What does the DRCF do?
To make sense of what the DRCF does day-to-day, we developed a seven-point taxonomy. The DRCF:
1. Behaves in some respects like a think-tank, undertaking distinctive horizon-scanning work.
2. Builds capacity by sharing training, seconding staff, and where it can, articulating data systems.
3. Issues guidance that demarcates regulatory boundaries for firms and civil-society actors.
4. Informs real-world enforcement acting as a broker that that leverages the legal underpinnings of concurrency.
5. Offers a one-stop service for firms that face cross-regulatory questions spanning privacy, competition and content standards.
6. Pursues international networking, exporting UK ideas while importing intelligence from peers.
We were also struck by how much the Forum’s brokerage role shapes internal culture.
Staff told us that working across regulatory boundaries sharpens their generalist skills and, not incidentally, improves promotion prospects.
Yet brokerage does require careful handling: every publication must be cleared by multiple agencies, divergent IT systems complicate collaboration, and different confidentiality regimes slow information-sharing.
Those difficulties are real, but our interviewees judged the benefits worth the hassle.
Measuring impact is harder
The Forum points to three kinds of evidence: formal endorsements (for example, citations by the OECD and the UK’s Regulatory Horizons Council), positive feedback from the quartet itself, and roughly 160 publicly available documents that referenced the DRCF between 2020 and 2023.
We accept that these indicators show growing visibility; nevertheless, claims to add economic value—savings for business, consumer welfare gains, or accelerated innovation—remain to be quantified. That is an agenda for future work, including ours.
Three points of uncertainty
Looking forward, three uncertainties loom large in our analysis.
First, the political climate could swing toward lighter-touch regulation or, conversely, toward tougher industrial policy; either way, the quartet’s legislative remits might shift, requiring the DRCF to adapt.
Second, Britain is still wrestling with whether to create a dedicated AI regulator. If that happens, should the newcomer join the quartet? The institutional politics might be delicate.
Third, the Forum’s non-statutory basis means it relies on voluntary cooperation.

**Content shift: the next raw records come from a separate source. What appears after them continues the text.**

# Predictions of a model fitted to DFT for real and hypothetical materials (not first-principles results)

According to ML-r2SCAN+rVV10, the LiGa(100)/Bi2TeO6(110) interface has a minimum interfacial distance of 1.7 Å.
At the ML-r2SCAN+rVV10 level, Hf24.3Lu8.7Ti1.7O65.2 glass (remark: a learned potential made the glass) shows an average distance between bonded atoms of 2.13 Å.
At the ML-r2SCAN level, HfMn10Co [P4/mbm] shows an elastic constant C33 of 164 GPa.
According to ML-r2SCAN+rVV10, BiCuZrTe3 [Pnma] has a magnetization M of 0.00 μB per atom.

Learned estimates of DFT results for known or invented materials:

| Crystal | Symmetry | Theory | Reflectivity at the dip [%] |
|---|---|---|---|
| Y16Hf8Al7Pd4Rh28Pb | I4/mmm | ML-DFT-r2SCAN | 39 |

If one regulator were to exit, could the DRCF survive?
But we are optimistic
We view the DRCF as a timely experiment in agile, risk-based, innovation-friendly governance.
By orchestrating existing statutory powers rather than demanding new ones, the Forum reduces duplication, clarifies expectations, and speeds collective learning.
Whether it endures will depend on its capacity to keep delivering actionable insight that keeps up with legislative cycles and market innovation.
Even if its current configuration changes, the model itself—light-footed, cross-sector coordination rooted in brokerage—will, in our view, remain a compelling template for managing digital and AI risks in the United Kingdom and beyond.